Published online by Cambridge University Press: 05 June 2014
The arguments of the last chapter show that collective action by comfortable people in affluent societies could greatly diminish the demands benefiting the poor would make on them as individuals, and not simply because individuals might then be responsible only for their fractional contribution of the total amount redistributed. To the extent that people do things because others around them do – that is, to a great extent, as I have been arguing – having less constitutes a much smaller sacrifice if others also have less, for a variety of reasons we have seen. Thus, if people act together, we do not have to expect individuals to be saints or heroes to make huge inroads into alleviating poverty. And so we are forced neither to acknowledge onerous individual duties nor to minimize our moral responsibilities.

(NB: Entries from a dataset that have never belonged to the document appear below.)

Read every value below as a machine-learned estimate of what the stated method would give, not as a calculation or measurement. Some random noise has been added.

Surrogate HSE total binding energy (neutral cluster relative to all its separate neutral parts, positive if bound) for the C3BV complex in diamond-cubic germanium: about 0.68 eV.
The pair binding energy (neutral pair from neutral constituents, > 0 is attractive) obtained with surrogate HSE for a Co_Si-Sn_Si pair in zinc-blende SiGe (ordered alloy) is 0.1 eV.
The table lists the surrogate HSE complex binding energy for neutral pair from neutral constituents (positive means attraction) for the Si–H complex (Si(Ge)–H(i)) in diamond-cubic Ge (Fd-3m) as 0.28 eV.
The surrogate r²SCAN result for the dopant segregation energy (best interface site relative to the semiconductor interior, negative if the interface is preferred) of substitutional Al at the buried interface of Ag₃Sn-covered Ge(001) (remark: an idealized interface) is -0.70 eV.
The surrogate r²SCAN+rVV10 result for the impurity-modified work of separation of Pb(111) in contact with CaMoO₄(112) (scheelite type) across an interface containing Cl at an areal density of 6.7 nm^-2 (remark: this method failed a lab check: a work of adhesion's change between two substrates) is 0.7 J m⁻².
The short answer is that the surrogate HSE stepwise interstitial binding energy for one W atom in an interstitial position added to a cluster of three As substituted next to a vacancy in diamond cubic Si (Fd-3m) (remark: all defects neutral) is 2.5 eV.
The surrogate HSE total neutral-cluster binding energy for a dopant-vacancy complex of composition InAl3V in diamond cubic Si (Fd-3m) is 5.1 eV.
Checked the surrogate r²SCAN segregation energy (best interface site versus semiconductor bulk, negative values favour pile-up) for the Al_i defect located at the Si(111)/Y₅Ge₃ boundary (remark: an idealized interface) and got -1.9 eV.
As for a defect pair in MoTe₂ monolayer with an extra Au atom on the monolayer next to one Nb atom adsorbed on the sheet (remark: all defects neutral), the defect-defect binding energy with surrogate HSE comes out at about 2.1 eV.
The entry for the complex formed by a substitutional Na dopant and a substitutional Ge dopant in diamond cubic Si records the surrogate HSE binding energy for neutral pair from neutral constituents (isolated defects minus complex) as 0.52 eV.
System: N occupying one Si site at the SiGe₃(001) face beneath a layer of a-Dy₀.₆Hf₀.₄O₁.₇ (remark: an idealized interface; a learned potential made the glass); functional: surrogate r²SCAN; segregation energy per atom (most stable interface position minus a position inside the semiconductor): about -3.0 eV.
For a system consisting of a defect pair of an arsenic-for-antimony substitution and an interstitial iron atom in gallium antimonide (GaSb), the surrogate HSE binding energy (neutral defects, energy released on pairing) is about 0.20 eV.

But these arguments about the significance of relative deprivation give rise to several puzzles. First, if well-being is so dependent on what others around you have, and assuming an equal distribution of goods is impossible, then the poor will always be with us. No matter what we do, there will be people at the bottom of the ladder, so what’s the point of attempting to eradicate poverty? Second, why should we benefit the global poor rather than the poor of our own (affluent) societies – who are, after all, “around us” in a way the faraway poor are not? On the other hand – third – even the poorest people in developed societies are rich by global standards. Does that mean they are not in fact really poor?